Yes, since you have to subtract '0'
anyway, do that and then unsigned compare c <= 9
or c < 10
. See What is the idea behind ^= 32, that converts lowercase letters to upper and vice versa? for the range-check trick.
We can do this in C and then see how it compiles, as a starting point for a compact RISC-V implementation. This C is structured like the asm in NASM Assembly convert input to integer?, in hopes that GCC or clang will use similar loop structure. If you translate it by hand, you might want this kind of loop structure, or tweak it for better software-pipelining on an in-order RISC-V, especially to hide load-use latency. This loop structure is great on a modern x86 where OoO speculative exec hides branch and load-use latency.
// C intentionally written exactly like hand-written asm
// Translate this to asm by hand, including the loop structure.
// or compile it if you want more bloated asm.
unsigned str_to_uint(const unsigned char *p) {
unsigned dig = *p - '0';
unsigned total = dig; // peel first iter, optimize away the + 0 * 10
if (total < 10) // <10 can share a constant with *10
goto loop_entry;
else // fall through to the uncommon case of no valid digits
return 0;
do {
total = total*10 + dig;
loop_entry: // branch target = loop entry point
dig = *++p - '0';
} while(dig < 10);
return total;
}
I skip the total * 10 + dig
on the first iteration using a taken branch, so we might as well have that be our entry into the loop to minimize the amount of total code.
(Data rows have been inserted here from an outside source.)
DFT results

According to r²SCAN, In2Te3 in Imm2 has an electronic permittivity of 8.72.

{"formula": "zinc-blende BP", "sg": "F-43m", "case": "neutral B vacancy, 54-atom cell, P-rich", "xc": "PBE", "remark": "doubtful", "ΔEf [eV]": 2.77}
{"formula": "CoTe₂", "sg": "Pnnm", "case": "neutral tellurium vacancy, supercell of 24 atoms, under tellurium-rich conditions", "xc": "r2SCAN", "ΔEf [eV]": 1.20}
{"formula": "face-centered cubic Pt", "case": "neutral platinum self-interstitial, relative to the pure elements, supercell of 27 atoms", "xc": "r2SCAN", "ΔEf [eV]": 8.14}
{"formula": "W", "sg": "Im-3m", "case": "neutral W vacancy, 32-atom cell, from the pure elements", "xc": "PBE", "remark": "doubtful: it includes the strain energy of another functional's geometry", "ΔEf [eV]": 3.29, "measured": "W (Im-3m): vacancy formation energy = 3.67 eV (quenched-in resistivity)"}
{"formula": "WPCl", "case": "neutral tungsten-on-phosphorus antisite in a sheet, relative to the pure elements, supercell of 36 atoms", "xc": "PBEsol", "ΔEf [eV]": 3.17}
{"formula": "CdHgS₂", "sg": "P3m1", "case": "neutral sulfur vacancy (site 5 of 6), relative to the pure elements, supercell of 36 atoms", "xc": "WC", "ΔEf [eV]": 2.35}
{"formula": "PbTi₄P₆O₂₄", "sg": "R3̄", "case": "neutral oxygen vacancy (site 2 of 4), relative to the pure elements, supercell of 35 atoms", "xc": "LAK", "remark": "doubtful: it includes the strain energy of another functional's geometry", "ΔEf [eV]": 4.79}
{"formula": "Cd₃S₂Se", "sg": "Imm2", "case": "neutral sulfur-on-selenium antisite, relative to the pure elements, supercell of 30 atoms", "xc": "PBEsol", "ΔEf [eV]": -0.12}
{"formula": "Re₃MoO₁₂", "sg": "Im3̄m", "case": "neutral rhenium vacancy, relative to the pure elements, supercell of 32 atoms", "xc": "LDA", "remark": "doubtful", "ΔEf [eV]": 15.01}
{"formula": "TaSiAs", "sg": "P4/nmm", "case": "neutral boron interstitial, +1% biaxial (001) strain, 24-atom supercell, elemental reference states", "xc": "PBEsol", "ΔEf [eV]": 2.59}
{"formula": "WS2", "sg": "P63/mmc", "case": "neutral W vacancy, 24-atom cell, W-rich", "xc": "PBE", "remark": "doubtful: it includes the strain energy of another functional's geometry", "ΔEf [eV]": 6.16}
{"formula": "CuAl₇", "sg": "C2/m", "case": "neutral copper-on-aluminum antisite (site 3 of 4), supercell of 32 atoms, under copper-rich conditions", "xc": "PET-OMat-S (machine-learned potential)", "ΔEf [eV]": -0.24}
{"formula": "K₃TaNb₂O₉", "sg": "Amm2", "case": "neutral oxygen vacancy (site 4 of 5), relative to the pure elements, supercell of 30 atoms", "xc": "r2SCAN", "ΔEf [eV]": 5.98}
{"formula": "TiPtSi", "sg": "Pnma", "case": "neutral Ti-on-Pt antisite, 24-atom cell, from the pure elements", "xc": "r2SCAN", "ΔEf [eV]": 1.44}
{"formula": "WZrS₄", "sg": "P6̄m2", "case": "neutral tungsten self-interstitial, relative to the pure elements, supercell of 24 atoms", "xc": "PET-MAD-S 1.6 (machine-learned potential)", "remark": "doubtful: it includes the strain energy of another functional's geometry", "ΔEf [eV]": 0.87}
{"formula": "Sn₃SeTe₂", "sg": "P3̄m1", "case": "neutral tellurium vacancy, relative to the pure elements, supercell of 24 atoms", "xc": "PBEsol", "ΔEf [eV]": 2.03}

| crystal | space group | case | functional | remark | energy difference ΔE vs. the rutile-type polymorph [meV atom⁻¹] |
|---|---|---|---|---|---|
| RuO2 | Pa-3, No. 205 | - | PBE | doubtful: it includes the strain energy of another functional's geometry | 75.80 |
| fluorite TiO2 | - | - | Buckingham (force field) | - | 193.7 |
| tetragonal GeO2 | - | started as Pnnm | LDA (VWN) | doubtful: it includes the strain energy of another functional's geometry | -0.01 |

1. NbSn13 in #6: r²SCAN calculated density 7.13 g cm⁻³, energy relative to competing phases 122 meV per atom, energy of cohesion 3.39 eV per atom, electronic DOS g(E_F) 0.47 per eV per atom
2. Cs2NaLaH6 in #225: GGA-PBE calculated density 3.28 g cm⁻³, energy relative to competing phases 131 meV per atom, energy of cohesion 2.24 eV per atom
3. ScTi5Cl12 in P1: r²SCAN+U+rVV10 calculated density 2.88 g cm⁻³, energy relative to competing phases 25 meV per atom
4. NbCoRhAl in #216: r²SCAN calculated density 8.23 g cm⁻³, energy relative to competing phases 38 meV per atom, energy of cohesion 5.66 eV per atom, electronic DOS g(E_F) 0.13 per eV per atom
5. MnGeTe3 in #9: r²SCAN calculated density 5.12 g cm⁻³, energy relative to competing phases 61 meV per atom, energy of cohesion 2.99 eV per atom
6. Hf4Nb2O13 in #2: GGA-PBE calculated density 5.90 g cm⁻³, energy relative to competing phases 174 meV per atom, energy of cohesion 7.22 eV per atom
7. SrCaPb in #189: r²SCAN calculated density 5.17 g cm⁻³, energy relative to competing phases 31 meV per atom, energy of cohesion 2.96 eV per atom
8. Li2Ni3Al2O8 in P1: r²SCAN+U calculated density 4.61 g cm⁻³, energy relative to competing phases 31 meV per atom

Computed values

Calculations on ZrIrZn5 (P4/mmm, #123) with DFT (PBEsol) yield a cell volume per atom of 16.4 Å³/atom. With DFT (r2SCAN), we obtain for In3Al2P3As2 (R3m) (at 1 GPa) a relative volume change of -1.356 %. Calculations on NbIr2Co (P4/mmm, #123) with SevenNet-0 (machine-learned potential) yield a lowest optical phonon frequency at Γ (imaginary shown as negative) of 86.99 cm-1. With MACE-MPA-0 (machine-learned potential), we obtain for In5Sn2 (C2/m, #12) (under uniaxial strain of +1.5% in the [100] direction, other dimensions fixed) (remark: doubtful: it relaxed to a cell whose proportions differ from the given one's by over 8%) a ΔE vs. the undeformed cell of 0.776 meV atom⁻¹ and a σ (uniaxial, tension positive) of 0.581 GPa.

Hg<sub>Au</sub> in FrAuSe (Cmcm) (12.5% Hg doping) was studied in r²SCAN, where its lattice constant a equals 7.398 Å, its lattice constant b equals 8.910 Å, its lattice constant c equals 7.130 Å, its mean distance from the doped site to its 2 nearest neighbours equals 2.803 Å and its change in volume per atom equals 1.201 %.
Neutral v<sub>Sn</sub> (5-fold site) in Sr<sub>3</sub>Pd<sub>4</sub>Sn<sub>7</sub> (P-1) (28-atom supercell, referenced to the pure elements) was studied in PBEsol, where its formation energy equals 1.65 eV.
Within MS2, a sheet of Hf2S2TeSe (remark: doubtful: it includes the strain energy of another functional's geometry) is found to have an energy of mixing from HfSTe and HfSSe as such sheets of 2.364 meV/atom.
A sheet of Sn<sub>3</sub>ZnO<sub>4</sub> (Amm2) (2-layer stack) was studied in rVV10, where its mean electron effective mass equals 0.50 electron masses.
BaSr<sub>2</sub>FeSn<sub>2</sub>O<sub>9</sub> (P-3m1) was studied in r²SCAN+rVV10, where its net magnetic moment equals 0.27 μB per atom.
Neutral v<sub>Co</sub> (next to 4 Al and 4 Ga) in Co<sub>4</sub>GaAl<sub>3</sub> (Pmmm) (32-atom supercell, referenced to the pure elements) was studied in LDA (remark: doubtful: it includes the strain energy of another functional's geometry), where its formation energy equals 0.76 eV.
Within rVV10, Hf<sub>2</sub>PtSe<sub>4</sub>Te<sub>2</sub> (Cm) is found to have a lowest optical phonon at the zone centre (negative if imaginary) of 11.42 cm⁻¹.
Within HSE06, the (001) surface of Sc2MoO6 (P42/mnm) (13.9 Å film) is found to have a theoretical band gap of 3.11 eV.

First-principles data

Zn3CdMgSe5 [Imm2] | DFT-PBEsol | effective mass of electrons: 0.10 mₑ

First-principles data

Rb3Ac2ScTe6 (C2/m); r2SCAN+rVV10; Sc–Te nearest-neighbor distance: 3.02 Å; Ac–Te nearest-neighbor distance: 3.32 Å; Rb–Te nearest-neighbor distance: 3.58 Å
triclinic ZnCm₂Po₂O₆(SO₄)₂ (P1̄, no. 2); DFT (r2SCAN); S–O nearest-neighbor distance: 1.48 Å; Po–O nearest-neighbor distance: 2.00 Å; Zn–O nearest-neighbor distance: 2.01 Å; dNN(Cm–O): 2.29 Å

Ga5AlN6 (Cm), ε_biax = -3.6% in the (001) plane by GGA-PBEsol -> lattice constant a 11.26 Å, lattice constant b 3.056 Å, lattice constant c 7.713 Å, density 5.945 g/cm³, mean distance to the nearest neighbour 1.898 Å, shortest distance from Al to its first shell of neighbours 1.871 Å
titanium dioxide (P4_2/mnm), using the SnO2 cell parameters by PET-MAD-S 1.6 (machine-learned potential) -> shear modulus (Hill average) 87.52 GPa, Young's modulus (Hill average) 209.2 GPa, elastic constant C11 170.4 GPa, elastic constant C12 41.78 GPa, elastic constant C13 100.4 GPa, elastic constant C33 282.7 GPa; vs lab value: unstrained TiO2 (rutile, P42/mnm): shear modulus 112.04 GPa (single crystal, 298 K, Hill average from single-crystal constants, ultrasonic pulse), Young's modulus 283 GPa (ceramic), C11 270.1 GPa, C12 176 GPa (single crystal, 293 K), C13 149 GPa (single crystal, 293 K), C33 484 GPa (single crystal, 298 K, adiabatic)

We ran DFT-r2SCAN on Ir (Fm-3m) (sheared along [11-2] on (111) with all other stress components relaxed to a constant 2 GPa hydrostatic tension, stress and strain in excess of their hydrostatic values) and found that its lowest phonon frequency on a small supercell's q-grid at shear strain γ = 7% (zone-center acoustic modes omitted, negative for an unstable mode) is 2.23 THz and its lowest phonon frequency on a small supercell's q-grid at shear strain γ = 10.5% (zone-center acoustic modes omitted, negative for an unstable mode) is 0.81 THz.
When the vacancy-hydrogen pair (V_Si–H_i) in α-quartz SiO2 (P3_221) (charge -1, C1 symmetry, local vibrational mode: the 2nd highest of 3, in a phonon gap) is calculated with DFT-r2SCAN (remark: may depend on the cell's size and k-points), the fractional contribution to the kinetic energy of the mode from one oxygen atom located 1.06 Å from the defect hydrogen is 0.20, the proportion of the vibrational mode's kinetic energy localised on the hydrogen of the defect is 0.17, the squared amplitude of the normalized mass-weighted eigenvector on an O atom close to the defect is 0.15, the squared amplitude of the normalized mass-weighted eigenvector on a nearby Si atom (larger value of 2 such atoms) is 0.13 and the mode kinetic energy fraction on the smaller contributor of 2 nearby Si atoms is 0.08.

orthorhombic In2NSb in Pmc21, #26; DFT-PBEsol; density of states within about 0.4 eV of the Fermi energy: 0.272 states/eV per atom; Hill shear modulus: 19.97 GPa; Young's modulus E in the Hill approximation: 54.73 GPa; Poisson's ratio (Voigt–Reuss–Hill average): 0.370; speed of sound (longitudinal, polycrystalline): 3.871 km/s; polycrystalline shear wave velocity: 1.758 km/s
Cs2AgAs in Cmcm, neutral Cs-on-Ag antisite, 32-atom cell; RS-DDH; computed widest DOS gap near the Fermi level E_F: 1.423 eV; computed HOMO-LUMO gap: 1.423 eV
MoSi2-type Au2Al; r2SCAN+SOC; formation enthalpy: -0.33 eV/atom [measured: Au2Al (phase not stated): formation enthalpy -25 kcal/mol, or -0.361 eV/atom (298 K)]
cubic HgTe in F-43m, #216, Ni incorporated on the Hg sublattice (Ni_Hg), 1 of 16 replaced; MACE-MPA-0 (machine-learned potential); ΔE_sub: 0.53 eV
beta-Mn-type Mo3Al2C, Cd incorporated on the Al sublattice (Cd_Al), 1 of 8 replaced; PET-MAD-S 1.6 (machine-learned potential); ΔE_sub: 1.44 eV
trigonal Zr2Pd4ZnAl in P-3m1, #164, (10-10) facet, film thickness 3.7 Å; DFT (LDA); density of states within about 0.2 eV of the Fermi energy: 0.807 states/eV per atom
half-Heusler TiPtGe in F-43m, Bi substituting for Pt, 12.5% Bi; DFT-r2SCAN; net magnetic moment of the simulation cell (spin only): 2.996 μB; largest atomic spin magnetic moment: 0.562 μB
triclinic CuWO4 in P-1, Ta substituting for W, 1 in 4; DFT-r2SCAN (remark: not the ground state); cell parameter a: 4.712 Å; b: 4.905 Å; unit-cell parameter c: 5.857 Å; average distance from the impurity site to the 6 nearest atoms: 2.005 Å; ΔV_atom/V_atom: 0.117 %
tetragonal Hf2Rh2Au in P4/mbm, #127; optB86b-vdW (remark: doubtful); density of states within about 0.2 eV of the Fermi energy: 0.769 states/eV per atom
Mg6IrZn in I4/mmm; DFT-HSE06; density of states within about 0.4 eV of the Fermi energy: 0.267 states/eV per atom; Hill shear modulus: 31.57 GPa; Young's modulus E in the Hill approximation: 79.89 GPa; C11: 119.3 GPa; C12: 17.02 GPa; C13: 46.65 GPa
cubic TiRuNiAl in F-43m, #216, neutral Al antisite on the Ni site (Al_Ni), pure-element reservoirs, 32-atom supercell; r2SCAN+rVV10; defect formation enthalpy ΔH_f: 0.62 eV
Ga4TeS3 in P3m1, neutral Ga vacancy (site 1 of 4), 32-atom cell, from the pure elements; MACE-MPA-0+D3(BJ) (machine-learned potential); defect formation enthalpy ΔH_f: 2.81 eV
monoclinic ordered Hf0.75Zr0.25S2 in Cm, #8; PET-OMAD-S+D3(BJ) (machine-learned potential); alloy formation enthalpy from the P63mc parent compounds ZrS2 and HfS2: 0.386 meV atom⁻¹
orthorhombic ordered Sn0.5Ge0.5Te in Pmc21, #26, sheet, 3L; r2SCAN+rVV10 (remark: doubtful); VBM depth below vacuum: 3.81 eV
monoclinic Ge3As2P in C2/m, #12, sheet, 1-layer-thick film; rVV10; direction-averaged hole mass m_h (harmonic mean): 1.204 m_e
orthorhombic Pd2Au2Zn in Fmmm, #69; PET-OMAD-S (machine-learned potential); cell volume per atom: 15.1 Å³/atom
Computed values

| compound | space group | case | method | calculated band gap [eV] | lab value |
|---|---|---|---|---|---|
| As2S3 | P-1, No. 2 | - | GLLB-SC | 3.2 | As2S3 (phase not stated): optical gap = 2.5 eV (single crystal, 298 K, approximate one-photon absorption edge) |
| Sc2HfZr3Zn6 | I4mm, No. 107 | (001) biaxial strain, ε∥ = +2%, ε⊥ = 0 | DFT (r2SCAN) | 0.0 | - |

Another option would be to peel another loop iteration fall into the top of the loop. This is what GCC and clang choose, when compiling with -O3
or -O2
. With -Os
gcc de-optimizes it to a loop with a j
at the bottom and btgu
break in the middle. (Godbolt compiler explorer). I don't know any -march=
RISC-V arch or tune options to try.
So if you want a good balance of code-size and efficiency (especially for the often-common case of 1 or 2 digit numbers), you should probably "compile" it by hand.
GCC uses (x<<3) + (x<<1)
to multiply by 10; clang uses mul
(and inside the loop does share a constant between mul
and the bltu
loop branch. Unfortunately outside the loop clang compares against 9
, like 9 < total
, so it needs both constants. (Does RISC-V have a bge
<=
compare? IDK, TODO / edit welcome on whether this is a missed optimization or not).